Our piece of the week, Scott Troxel’s acrylic painting, Zanzibar (40x30), is quite like a garden path sentence.
What could these syntactic shapes-shifters and an abstract painting, whose namesake is a Tanzanian archipelago, possibly have in common?
Well, that goes back to Zanzibar’s story.
As a blank canvas – a mere babe as far as art surfaces go – Troxel’s original project set out as a housewarming gift for his parents. They had just moved into a new condo and Troxel’s mother, who has always taken pride in her son’s work, insisted that he paint a piece for their home.
Zanzibar was envisioned as the prize grandbaby and shining star to be showcased in the new living room. Troxel’s mother hoped for something “hard edge,” “geometric” and colored with burgundy, grey and tan.
You’ll notice that Zanzibar, with its expressive textures, flowing lines, and bright colors, is neither hard edge, geometric nor within the prescribed color palate.
“I love how that just happens,” Troxel says.
Like most creatures with parental expectations, Zanzibar took its own course – a visionary volta.
Scott pushed out of the painting’s prescriptions.
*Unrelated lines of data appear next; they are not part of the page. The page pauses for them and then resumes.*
Computed values

DFT (PBEsol) gives chalcopyrite ZnSiAs2 (I-42d) a density of 4.724 g/cm³, a mean distance to the nearest neighbour of 2.387 Å, a lattice constant a of 5.594 Å, a lattice constant c of 10.93 Å and a mean distance from the Zn site to its 4 nearest neighbours of 2.438 Å. Experimentally, it has a density of 4.69 g/cm³ (298 K, pycnometry) and a = 5.61, c = 10.88 Å.
DFT (PBE) gives W2IrNi intermetallic (Pmmm) a density of 17.84 g/cm³, a mean distance to the nearest neighbour of 2.665 Å, a lattice constant a of 2.740 Å, a lattice constant b of 3.899 Å, a lattice constant c of 5.388 Å and a mean distance from the Ir site to its 12 nearest neighbours of 2.740 Å.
monoclinic CH₆N₄O₄ [P2₁/c] (8 GPa) was studied in HSE06+D3, where its calculated minimum direct band gap equals 3.145 eV.
WMnGaC [P-6m2] was studied in TASK, where its magnetization M equals 0.57 μB/atom.
Within r²SCAN, orthorhombic BeCd₃SeTe₃ [Amm2] is found to have a cell volume per atom of 30.3 Å³/atom.
Within PET-OMat-S (machine-learned potential), monoclinic SnGe₅SeTe₅ [Cm] (uniaxially strained by -1.5% along [001]) is found to have a cell volume per atom of 28.5 Å³/atom.
tetragonal PbSnTe₂ [P4/mmm] (-2.25% biaxial strain parallel to (001)) was studied in GGA-PBEsol, where its calculated bandgap equals 0.00 eV.
Within LAK, Nb₂AlC MAX phase [P6₃/mmc] (+3.6% shear deformation between [11̄00] and [112̄0]) is found to have a DOS near EF (about ±0.2 eV) of 0.351 states/eV per atom.
Si2PN3 [P21] was studied in GGA-PBEsol, where its E_onset (α = 10 μm⁻¹) equals 2.634 eV, its reflectance (589 nm) equals 27.98 %, its RI at 589 nm equals 3.246, its Im(ñ) at 589 nm equals 0.004, its RI at 193 nm equals 2.384 and its Im(ñ) at 193 nm equals 1.982.
monoclinic bismuth selenide iodide [P2₁/m] (-0.5% biaxial strain parallel to (100)) was studied in r2SCAN+D3(BJ), where its electron effective mass m* equals 0.25 m0.
Within HSEsol, zircon-type bismuth vanadium tetraoxide (uniaxially strained by +2.25% along [001]) is found to have a calculated bandgap of 3.75 eV.
tetragonal Hf₈FeCoZn₂ [I4/mmm] was studied in GGA-PBEsol, where its aggregate shear-wave velocity VS equals 2.154 km s⁻¹ and its ΘD (elastic) equals 273.4 K.
kesterite-type copper zinc tin sulphide (+2.4% biaxial strain parallel to (110)) was studied in GGA-PBEsol, where its cell volume per atom equals 20.0 Å³/atom. As measured, unstrained Cu2ZnSnS4 (I-4) has a volume of 20.02 Å³/atom (293 K, diffraction).
orthorhombic BeSe₂ [Pnnm] (4 GPa) was studied in HSE, where its lattice parameter a equals 4.803 angstrom, its lattice constant b equals 5.800 angstrom, its c-axis lattice parameter equals 3.591 angstrom, its ρ_calc equals 5.542 g cm⁻³, its nearest-neighbor distance averaged over all atoms equals 2.360 angstrom and its shortest Se–X distance (X in the first shell) equals 2.344 angstrom.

First-principles data

1. Au4 Ti1 [I4/m], +1.5% axial strain along [100] at fixed cross-section: EAM (force field) (remark: without LO-TO splitting) ω_max(Γ) 182 1/cm
2. Ba1 In2 O4 [Fd-3m], at p = 4.5 GPa: DFT (r2SCAN) lowest zone-centre optic mode frequency (negative when imaginary) 95.62 1/cm, relative permittivity εr (electronic contribution, averaged over directions) 3.989, long-wavelength index of refraction (isotropic average) 1.997, optical birefringence (extraordinary minus ordinary) 0.000
3. CoIrGe2 [Pmn21], -1% uniaxial strain along [010]: PET-MAD-S 1.6 (machine-learned potential) lowest zone-centre optic mode frequency (negative when imaginary) 88.39 1/cm
4. Al7 P4 Sb3 [R3m]: DFT (r2SCAN) heat of formation -0.45 eV per atom
5. Ba9 Se2 Te1 [C2/m]: DFT-PBEsol crystal density 4.086 g/cm³, nearest-neighbor distance averaged over all atoms 3.554 Å, a-axis length 7.803 Å, length of lattice vector b 13.51 Å, lattice parameter c 12.01 Å, angle β between the conventional lattice vectors a and c 102.4 deg
6. Ge1 Hf1 O8 Ti2 [C2/m]: DFT-PBEsol heat of formation -2.89 eV per atom
7. Al2 La1 Lu1 O6 [P3m1]: mTASK harmonic mean of the directional hole effective masses 1.686 m_e
8. Al3 Ru2 [I4/mmm], -1% uniaxial strain parallel to [100]: r2SCAN-L density of states N(E) averaged over approximately EF ± 0.2 eV 0.271 states/eV per atom, strain energy 1.199 meV/atom, uniaxial stress (tension positive) -2.567 GPa
9. Al1 As1 B2 P2 [Imm2]: hybrid DFT (HSE06) longest P–X distance (X = first-shell neighbor) 2.038 Å
10. K3 Pb1 Se3 [C2/m]: WC electron effective mass 0.30 m_e
11. Pd [Fm-3m], +3.6% uniaxial strain along [110], other dimensions held: rSCAN computed bandgap energy 0.00 eV; vs expt.: unstrained Pd (Fm-3m): band gap = 0 eV (a metal, no gap)
12. La2AuCuGe2 [P3m1]: AM05 cell volume per atom 22.2 Å³ per atom
13. C4 Mo2 Nb1 Ta1 [Pmm2]: DFT-PBEsol bulk modulus B0 344 GPa
14. Nb1 Pt1 S2 Se2 [P-3m1]: optB88-vdW heat of formation -0.75 eV per atom
15. Al2 Mo1 Rh3 [P4/mmm]: hybrid DFT (HSE06) elastic stiffness constant C33 399.6 GPa, elastic stiffness constant C44 163.2 GPa, Hill-averaged Poisson ratio 0.254, polycrystalline longitudinal elastic wave velocity vl 6.848 km/s, polycrystalline transverse sound velocity 3.933 km/s, Debye characteristic temperature from elastic data 547.0 K
16. BaRh2Sn [R-3m], +0.75% uniaxial strain along [0001]: PET-OMAD-S (machine-learned potential) lowest zone-centre optic mode frequency (negative when imaginary) 63.08 1/cm
17. CuAl2-type Ta2Ni, (100)-plane biaxial strain: +1%: DFT-PBEsol lowest zone-centre optic mode frequency (negative when imaginary) 76.36 1/cm
18. Pb3CdSnS5 [R3m]: DFT-PBEsol cell volume per atom 24.0 Å³ per atom
19. Al1 Cu1 Pt2 [Pmmm]: GAM lowest zone-centre optic mode frequency (negative when imaginary) 97.18 1/cm
20. InAl3P3Sb [P3m1]: r2SCAN+rVV10 heat of formation -0.44 eV per atom
21. Mo3Ag [Pm-3n]: DFT (r2SCAN) bulk modulus B0 239 GPa
22. Ge1 Nb1 Ta1 [Fmmm]: r2SCAN+SOC density of states N(E) averaged over approximately EF ± 0.2 eV 0.563 states/eV per atom
23. Ga1 Pd1 Zr1 [P-6m2]: SG4 (remark: doubtful) density of states N(E) averaged over approximately EF ± 0.2 eV 0.588 states/eV per atom
24. LaSn2 [P-3m1], on the lattice of SrSn2: DFT (r2SCAN) in-plane ρλ product 12.21 10⁻¹⁶ Ω m², (ρλ)_c 12.50 10⁻¹⁶ Ω m²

First-principles data

hexagonal LaIrP (P6₃/mmc)
functional: SCAN
formation energy: -1.3 eV per atom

He describes the liberation: “as I let go and just painted, something remarkable happened, I started to really like the direction of the painting.”
Absolutely certain his mother would not like it, Troxel called her to break the news of the painting’s alternate plan. In keeping with her supportive nature, she laughed and said she could wait for the next one.
“Zanzibar may be the most fun I have ever had making a painting,” says Troxel, perhaps with the same adrenaline-pumped tone of a curfew-pushing teenager.
Even Troxel’s friends sustain the analogy of Zanzibar as a misunderstood rebel. They have used words like “jagged” and “chaotic” to describe the work. However, Troxel says, “I don’t see that.”
Whether the painting is the acrylic expression of a lingering teenage rebelliousness or the kindred energy of a garden path sentence’s surprise, the final product is its own autonomous beauty.
Troxel, an avid traveler, chose the title of the painting because the new color palate reminded him of brightly colored flags billowing in the hot, arid air of an African bazaar.
Zanzibar’s story is a metaphor for life’s unexpectedness.
“I feel the piece translates the complexities of life and the daily struggle to make sense of it all. In all that struggle there is beauty and color, no matter how jagged,” says the artist.